• Instructions for the task: Everything from the top of the data below through the line with "We ran DFT-PBE on the" should be duplicated exactly, and nothing past it.

• Data for this task:
A neutral missing S atom (next to 4 Mg) in MgCdS2 (space group R3m) (pure-element reservoirs, 32-atom supercell) was studied in LDA (remark: doubtful: it includes the strain energy of another functional's geometry), where its formation energy equals 4.44 eV.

When the Zn$_2$CaGe$_2$ (100) surface (No. 129) (8.5 Å slab) is calculated with DFT-PBEsol, the electronic DOS in a window of about ±0.2 eV centered on the Fermi energy is 0.312 states/eV per atom.

We ran DFT-PBE on a neutral arsenic-on-antimony antisite defect (site 1 of 2) in Al$_2$In$_2$AsSb$_3$ (No. 25) (32 atoms/cell) and found that its average outward breathing displacement of the defect's nearest neighbours is -0.141 Å and its largest displacement magnitude among host-lattice atoms is 0.163 Å.

When AlScY$_2$O$_6$ (No. 146) is calculated with DFT (r2SCAN), the electron band mass is 1.68 m_0.

We ran AM05 on the (101) surface of MoCo (P4/mmm) (17.0 Å film) (remark: doubtful: it includes the strain energy of another functional's geometry) and found that its surface energy is 3.03 J m-2.

When the α-Ti (0001) surface (11.6 Å slab) is calculated with DFT-PBE, the surface energy is 1.94 J m-2. When Ti (P63/mmc) is measured, the mean surface energy is 1.7 J/m².

We ran DFT-PBEsol on FeCu$_2$SSe$_2$ (No. 156) and found that its electronic DOS in a window of about ±0.4 eV centered on the Fermi energy is 0.509 states/eV per atom, its electron spin polarization in an energy window around E$_F$ is -13.08 % and its highest spin moment of any atom is 2.564 Bohr magnetons.

When a neutral Se interstitial in rhombohedral Sb2Se3 (R-3m) (35-atom cell, Sb-rich) is calculated with PET-OMAD-S+D3(BJ) (machine-learned potential), the energy of formation is 2.12 eV.

When Zn$_6$P$_3$Br$_2$Cl (No. 157) is calculated with PBEsol+D3(BJ), the formation energy from the elements is -0.26 eV atom⁻¹.

We ran DFT-PBE on the B19 IrMo (100) surface (13.4 Å slab) and found that its calculated band gap is 0.00 eV. In experiments on bulk IrMo (Pmma), the band gap is 0 eV (a metal, no gap).

We ran PET-OMat-S (machine-learned potential) on a neutral Nb-on-Li antisite in ilmenite-type LiNbO3 (R-3) (40-atom cell, from the pure elements) and found that its energy of formation is 2.40 eV.

When a bismuth-for-silicon substitution in SnSiO$_4$ (No. 65) (substitution level 1/4) is calculated with DFT (LDA) (remark: doubtful: it includes the strain energy of another functional's geometry), the substitutional energy is 7.02 eV.

We ran DFT-PBE on Rb$_2$FCl (No. 127) and found that its VRH shear modulus G is 6.84 GPa, its Young's modulus E in the Hill approximation is 17.72 GPa, its single-crystal elastic constant C11 is 30.87 GPa, its single-crystal elastic constant C12 is 5.00 GPa, its single-crystal elastic constant C13 is 3.43 GPa and its single-crystal elastic constant C33 is 45.99 GPa.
optB88-vdW gives a sheet of TaWS4 [Pmma] (1 layer) (remark: doubtful: it includes the strain energy of another functional's geometry) a ΔE_f of -1.0 eV atom⁻¹.

When Mn (I-43m) is measured, the volume is 12.21 Å³/atom (298 K, diffraction). DFT (PBEsol) predicts that epsilon-Mn has a mean atomic volume of 10 A^3/atom.

MACE-MPA-0 (machine-learned potential) gives NaLiTaNbO6 [R3] a mean atomic volume of 13 A^3/atom.

DFT (PBE) gives Zr substituting for Bi in a sheet of GeBiInTe4 (under +1% of biaxial strain in its plane, 1 in 4) (remark: doubtful) a workfunction of 4.5 eV.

First-principles data

At the HSE06 hybrid DFT level, TaVNb2W2C6 in #38 shows a theoretical bandgap of 0.0 eV.

According to TASK, Na2CaSnCl6 in #146 has a theoretical bandgap of 5.2 eV.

• Response area:
A neutral missing S atom (next to 4 Mg) in MgCdS2 (space group R3m) (pure-element reservoirs, 32-atom supercell) was studied in LDA (remark: doubtful: it includes the strain energy of another functional's geometry), where its formation energy equals 4.44 eV.

When the Zn$_2$CaGe$_2$ (100) surface (No. 129) (8.5 Å slab) is calculated with DFT-PBEsol, the electronic DOS in a window of about ±0.2 eV centered on the Fermi energy is 0.312 states/eV per atom.

We ran DFT-PBE on a neutral arsenic-on-antimony antisite defect (site 1 of 2) in Al$_2$In$_2$AsSb$_3$ (No. 25) (32 atoms/cell) and found that its average outward breathing displacement of the defect's nearest neighbours is -0.141 Å and its largest displacement magnitude among host-lattice atoms is 0.163 Å.

When AlScY$_2$O$_6$ (No. 146) is calculated with DFT (r2SCAN), the electron band mass is 1.68 m_0.

We ran AM05 on the (101) surface of MoCo (P4/mmm) (17.0 Å film) (remark: doubtful: it includes the strain energy of another functional's geometry) and found that its surface energy is 3.03 J m-2.

When the α-Ti (0001) surface (11.6 Å slab) is calculated with DFT-PBE, the surface energy is 1.94 J m-2. When Ti (P63/mmc) is measured, the mean surface energy is 1.7 J/m².

We ran DFT-PBEsol on FeCu$_2$SSe$_2$ (No. 156) and found that its electronic DOS in a window of about ±0.4 eV centered on the Fermi energy is 0.509 states/eV per atom, its electron spin polarization in an energy window around E$_F$ is -13.08 % and its highest spin moment of any atom is 2.564 Bohr magnetons.

When a neutral Se interstitial in rhombohedral Sb2Se3 (R-3m) (35-atom cell, Sb-rich) is calculated with PET-OMAD-S+D3(BJ) (machine-learned potential), the energy of formation is 2.12 eV.

When Zn$_6$P$_3$Br$_2$Cl (No. 157) is calculated with PBEsol+D3(BJ), the formation energy from the elements is -0.26 eV atom⁻¹.

We ran DFT-PBE on the B19 IrMo (100) surface (13.4 Å slab) and found that its calculated band gap is 0.00 eV. In experiments on bulk IrMo (Pmma), the band gap is 0 eV (a metal, no gap).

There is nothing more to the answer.